To be clear, programming languages should just have actual parsers and you shouldn't use regular expressions for parsers. But if you ARE going to use a regular expression, man is it nice to break it up into smaller pieces.

1 comments

b2gills 588 days ago

"Actual parsers" aren't powerful enough to be used to parse Raku.

Raku regular expressions combined with grammars are far more powerful, and if written well, easier to understand than any "actual parser". In order to parse Raku with an "actual parser" it would have to allow you to add and remove things from it as it is parsing. Raku's "parser" does this by subclassing the current grammar adding or removing them in the subclass, and then reverting back to the previous grammar at the end of the current lexical scope.

In Raku, a regular expression is another syntax for writing code. It just has a slightly different default syntax and behavior. It can have both parameters and variables. If the regular expression syntax isn't a good fit for what you are trying to do, you can embed regular Raku syntax to do whatever you need to do and return right back to regular expression syntax.

It also has a much better syntax for doing advanced things, as it was completely redesigned from first principles.

The following is an example of how to match at least one `A` followed by exactly that number of `B`s and exactly that number of `C`s.

(Note that bare square brackets [] are for grouping, not for character classes.)

  my $string = 'AAABBBCCC';

  say $string ~~ /
    ^

    # match at least one A
    # store the result in a named sub-entry
    $<A> = [ A+ ]

    {} # update result object

    # create a lexical var named $repetition
    :my $repetition = $<A>.chars(); # <- embedded Raku syntax

    # match B and then C exactly $repetition times
    $<B> = [ B ** {$repetition} ]
    $<C> = [ C ** {$repetition} ]
  
    $
  /;

Result:

  ｢AAABBBCCC｣
  A => ｢AAA｣
  B => ｢BBB｣
  C => ｢CCC｣

The result is actually a very extensive object that has many ways to interrogate it. What you see above is just a built-in human readable view of it.

In most regular expression syntaxes to match equal amounts of `A`s and `B`s you would need to recurse in-between `A` and `B`. That of course wouldn't allow you to also do that for `C`. That also wouldn't be anywhere as easy to follow as the above.

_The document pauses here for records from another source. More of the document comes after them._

# Predictions of a model fitted to DFT for known or invented materials

ML-r2SCAN run on Ga2BaTeO6 (C2/c) finished: mean electron mass = 2.13 electron masses
ML-r²SCAN+rVV10 run on olivine-type SnMg2Se4 finished: mean electron mass = 0.49 electron masses
ML-r²SCAN+rVV10 run on PdRbCsCl4 (Pmmm) finished: mean electron mass = 1.18 electron masses
ML-r2SCAN run on YOF (Pnnm) finished: mean electron mass = 0.92 electron masses
ML-r2SCAN run on TiIrBi (F-43m) finished: mean electron mass = 0.273 electron masses
ML-r2SCAN run on Al7ScHf2Cs8O20 (Pc) finished: mean electron mass = 0.47 electron masses
ML-r2SCAN run on KNa2Cu3P2 (R-3m) finished: mean electron mass = 0.261 electron masses
ML-r2SCAN run on VTmLiAsO7 (P2_1) finished: mean electron mass = 5.1 electron masses
ML-r²SCAN+rVV10 run on Hg10H8N4I4 (P-1) finished: mean electron mass = 0.38 electron masses
ML-r2SCAN run on AgYSrS3 (Pnma) finished: mean electron mass = 0.82 electron masses
ML-r²SCAN+rVV10 run on Ba2PH4S6 (C2) finished: mean electron mass = 1.15 electron masses
ML-r2SCAN run on K2HLuO2 (P-1) finished: mean electron mass = 1.21 electron masses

A fitted model's guesses for materials that may not exist (not first-principles results).

Q: What does ML-r2SCAN meta-GGA give for orthorhombic GaPt2Ge2 [#38]?
A: The plasma energy is 5.0 eV.

Task: estimate the ML-r²SCAN+rVV10 result for a neutral Cu vacancy in Cu3PdO6 [P2/m] (Cu-rich).
Answer: E_form 3.3 eV

Task: estimate the ML-r2SCAN meta-GGA result for tetragonal SnAu3Pt4 [#123].
Answer: enthalpy of formation -0.1 eV per atom

Task: estimate the ML-r²SCAN+rVV10 result for glassy Al0.52Hf0.32Si0.16OxNy (N/(N+O) = 0.3) (remark: a learned potential made the glass).
Answer: ρ 5.6 g/cm^3

Q: What does ML-HSE06 hybrid DFT give for monoclinic K3Se2H [#14]?
A: The estimated band gap E_g is 2.7 eV.

Q: What does ML-r2SCAN meta-GGA give for Ca2Al3Sn3PIr6 [P4/nmm]?
A: The plasma energy is 3.5 eV.

Task: estimate the ML-r²SCAN with HSE06 band edges result for the H_i defect in gurimite (barium orthovanadate) (remark: further charges may be stable).
Answer: acceptor ionization energy (-1/0) 4.7 eV

Task: estimate the ML-r2SCAN meta-GGA result for monoclinic Cd2La8Te3S9O2 [#5].
Answer: effective mass of a hole (m*_h) 1.1 m_e

Q: What does ML-r2SCAN meta-GGA give for the (100) orthorhombic InCu6Mg surface [#38]?
A: The work function Φ is 4.4 eV.

Task: estimate the ML-r2SCAN meta-GGA result for orthorhombic Ga2MgGeN4 [#62].
Answer: modulus of rigidity (G) 97 GPa

Q: What does ML-r²SCAN+U give for the (211) cubic Co3Cu4YO12 surface [#204] (from the bulk band edges)?
A: The ionization potential (IP) is 6.5 eV.

Task: estimate the ML-r2SCAN meta-GGA result for the a-SiO2/a-HfO2 interface with Dy–Ta oxide interlayer (cation ratio 75:25) (remark: a learned potential made the glass; this method failed a lab check; the HfO2 is largely crystalline).
Answer: ΔV_th -0.27 V

Q: What does ML-r2SCAN meta-GGA give for monoclinic PdCuLi2O4 [#10]?
A: The effective mass of a hole (m*_h) is 2.8 m_e.

Task: estimate the ML-r²SCAN with HSE06's shift result for Se0.57Al0.38Sb0.05 glass (remark: a learned potential made the glass; this method failed a lab check).
Answer: estimated optical gap E_opt from Tauc extrapolation 2.2 eV

Q: What does ML-r²SCAN+rVV10 give for monolayer SnSe2 contacted by W(110)?
A: The unrelaxed interfacial cleavage energy is 6.3 J/m².

Task: estimate the ML-r2SCAN meta-GGA result for CaMg4S5 [F222] (remark: without LO-TO splitting).
Answer: highest phonon wavenumber at q = 0 (without LO–TO splitting) 373 cm^-1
Q: What does an ML model of a learned potential give for amorphous Si52Ta48 oxynitride with 12% N?
A: The ρ_mass is 4.66 g/cm3.

Task: estimate the ML model of a learned potential result for a-(MgO)0.52(SiO2)0.324(Al2O3)0.156.
Answer: ρ_mass 2.73 g/cm3

Q: What does an ML model of a learned potential give for a-As37Sb9Se6S48 (at.%)?
A: The ρ_mass is 3.46 g/cm3.

Task: estimate the ML model of a learned potential result for a-(SiO2)0.727(Ta2O5)0.212(MgO)0.061.
Answer: ρ_mass 3.96 g/cm3

Task: estimate the ML model of a learned potential result for amorphous Si56Y36Mg8 oxide.
Answer: ρ_mass 3.45 g/cm3

Q: What does an ML model of a learned potential give for a-(TiO2)0.74(SiO2)0.26?
A: The ρ_mass is 3.61 g/cm3.

Q: What does an ML model of a learned potential give for amorphous Ge13As38Se49?
A: The ρ_mass is 4.21 g/cm3.

Task: estimate the ML model of a learned potential result for amorphous Sb73La20Mg7 oxide.
Answer: ρ_mass 4.83 g/cm3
| crystal | symmetry | method | predicted E_gap [eV] |
|---|---|---|---|
| Pb2P2O7 | P1 | ML-r2SCAN+U | 4.06 |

formula, space group, system, functional, remark, result
Mg2PN3, Cmc21, substitutional Ni on the P site, "an ML model of the study of a defect (r2SCAN, against HSE06's band edges)", further charges may be stable, "formation energy of the defect with the Fermi level at mid-gap, under growth conditions that favour it 2.8 eV"
SnBe2Sb2O8, C2/c, -, ML-r²SCAN, -, ΔHf -1.9 eV/atom
(10-1)-oriented C13H22O5 surface, P-1, -, ML-r²SCAN, -, IP 5.4 eV
Rb2Ge3P3, C2/m, -, ML-HSE06, -, predicted band gap 2.0 eV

ML-r2SCAN gives Al13 Ca7 K1 (Pmm2) an electron-phonon resistivity at 300 K of 41 μΩ·cm.
ML-PBEsol predicts that V1 Zn3 (Imm2) has an electron-phonon resistivity at 300 K of 46 μΩ·cm.
ML-r2SCAN gives Al1 Ir2 Mn1 (P4/mmm) an electron-phonon resistivity at 300 K of 18 μΩ·cm.
ML-PBEsol predicts that Ba2 Ge1 In3 (Pmm2) has an electron-phonon resistivity at 300 K of 83 μΩ·cm.
ML-PBEsol predicts that Sc6 Zn5 (Immm) has an electron-phonon resistivity at 300 K of 57 μΩ·cm.
ML-r2SCAN predicts that Al23 Ga1 Pd22 (P-31m) has an electron-phonon resistivity at 300 K of 11 μΩ·cm.
ML-r2SCAN gives Sr3Be3Si3PtC (P-6m2) an electron-phonon resistivity at 300 K of 34 μΩ·cm.
ML-r2SCAN predicts that Ni1 Ru3 Ti4 (P1) has an electron-phonon resistivity at 300 K of 28 μΩ·cm.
gallium nitride (000-1) contacted by ScNi2
functional: ML-r2SCAN
interface energy per unit area: 0.57 J/m^2

BCo7GaTa2V2 (No. 40)
functional: ML-r2SCAN
modulus of rigidity: 110 GPa

C4H5Te4NSe (P-1)
functional: ML-HSE06
predicted Eg: 1.13 eV

Ag2Ca3Sn2 (No. 71)
functional: ML-r2SCAN
plasma frequency: 3.01 eV

melt-quenched amorphous Sb55Ge13Se32
functional: ML-r2SCAN+D3
remark: a learned potential made the glass
formation energy per atom (ΔEf): -0.04 eV/atom

Ag2AuF8 (No. 12)
functional: ML-HSE06
predicted Eg: 0.04 eV

RbTiVS4 (Cm), Ca on Rb's site, in the growth that favours it most
functional: ML-r2SCAN with HSE06 band edges
remark: further charges may be stable
formation energy for EF in the middle of the band gap: 0.32 eV

FHILa (No. 166)
functional: ML-r2SCAN+rVV10
formation enthalpy: -2.43 eV/atom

Estimates from a network trained on simulations for materials that may not exist.

Q: What does ML-r²SCAN and r²SCAN+rVV10 give for TlCdBr3 in Pnma?
A: The static dielectric constant is 14.3.

Q: What does ML-DFT (r2SCAN) give for Be2Ba2O2TeS in P3m1?
A: The static dielectric constant is 11.0.

Q: What does ML-r²SCAN and r²SCAN+rVV10 give for PtSeS in P3m1?
A: The static dielectric constant is 20.5.

Task: estimate the ML-r²SCANh result for SrLiO2 in P63/mmc.
Answer: static dielectric constant 10.8

Task: estimate the ML-r²SCAN and r²SCAN+rVV10 result for rubidium tetrachloropalladate in P4/mmm.
Answer: static dielectric constant 4.37

Q: What does ML-r²SCAN and r²SCAN+rVV10 give for Cd4BeTe5 in I-4?
A: The static dielectric constant is 10.4.

Q: What does ML-r²SCAN and HSE06 give for Ba4SbPI2 in R-3m?
A: The static dielectric constant is 13.7.

Task: estimate the ML-r²SCAN0 result for HfBiF7 in P21.
Answer: static dielectric constant 10.9

Q: What does ML-r²SCANh give for ZnSbP in Pna21?
A: The static dielectric constant is 12.4.

Task: estimate the ML-r²SCANh result for InCu2LaO5 in Pna21.
Answer: static dielectric constant 14.6

Q: What does ML-DFT (r2SCAN) give for Mg7Na3K7As8 in P-42m?
A: The static dielectric constant is 11.8.

Q: What does ML-DFT (r2SCAN) give for Li2CdGeSeS3 in Cm?
A: The static dielectric constant is 7.9.

Q: What does ML-HSE06+D3 give for Ga5Al10Ho3Si2O31 in Ia-3d?
A: The static dielectric constant is 11.3.

Q: What does ML-DFT (r2SCAN) give for MgZnSeS in R3m?
A: The static dielectric constant is 7.8.

Task: estimate the ML-r²SCAN+rVV10 and HSE06 result for UBiRbSe3 in Cmcm.
Answer: static dielectric constant 16.5

Task: estimate the ML-r²SCAN+U and HSE06 result for U3TeP4Br4O16 in I-4.
Answer: static dielectric constant 12.6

The above should run fairly fast because it never has to backtrack, or recurse.

When you combine them into a grammar, you will get a full parse-tree. (Actually you can do that without a grammar, it is just easier with one.)

To see an actual parser I often recommend people look at JSON::TINY::Grammar https://github.com/moritz/json/blob/master/lib/JSON/Tiny/Gra...

Frankly from my perspective much of the design of "actual parsers" are a byproduct of limited RAM on early computers. The reason there is a separate tokenization stage was to reduce the amount of RAM used for the source code so that further stages had enough RAM to do any of the semantic analysis, and eventual compiling of the code. It doesn't really do that much to simplify any of the further stages in my view.

The JSON::Tiny module from above creates the native Raku data structure using an actions class, as the grammar is parsing. Meaning it is parsing and compiling as it goes.

link

ogogmad 588 days ago

I imagine this could be understood as making use of a monad. Right?

The main problem with generalised regexes is that you can't match them in linear time worst-case. I'm wondering if this is addressed at all by Raku.

link

jerf 588 days ago

A "monad" is not really a "thing" you can make use of, because a monad is a type of thing. Think "iterator"; an iterator is not a thing itself, it is a type of thing that things can be.

There is probably a monad you could understand this as being, a specific one, but "monad" itself is not a way to understand it.

And just as you can understand any given Iterator by simply understanding it directly, whatever "monad" you might use to understand this process can be simply understood directly without reference to the "monad" concept.

link

antononcube 588 days ago

> I imagine this could be understood as making use of a monad. Right?

Can you clarify what do you mean?

Do expect the concept of "monad" to help explaining Raku grammars?

link

ogogmad 588 days ago

Yes. Compare it to the List monad or Parsec.

link

antononcube 588 days ago

- There is a natural from-to conversion of Functional Parsers (FP) monad (as in Parsec) to Extended Backus-Naur Form (EBNF).

- Similarly, EBNF can be applied to Raku grammars.

- Hence, the representation of Raku grammars into FP monad is doable, at least for certain large enough set of Raku grammars.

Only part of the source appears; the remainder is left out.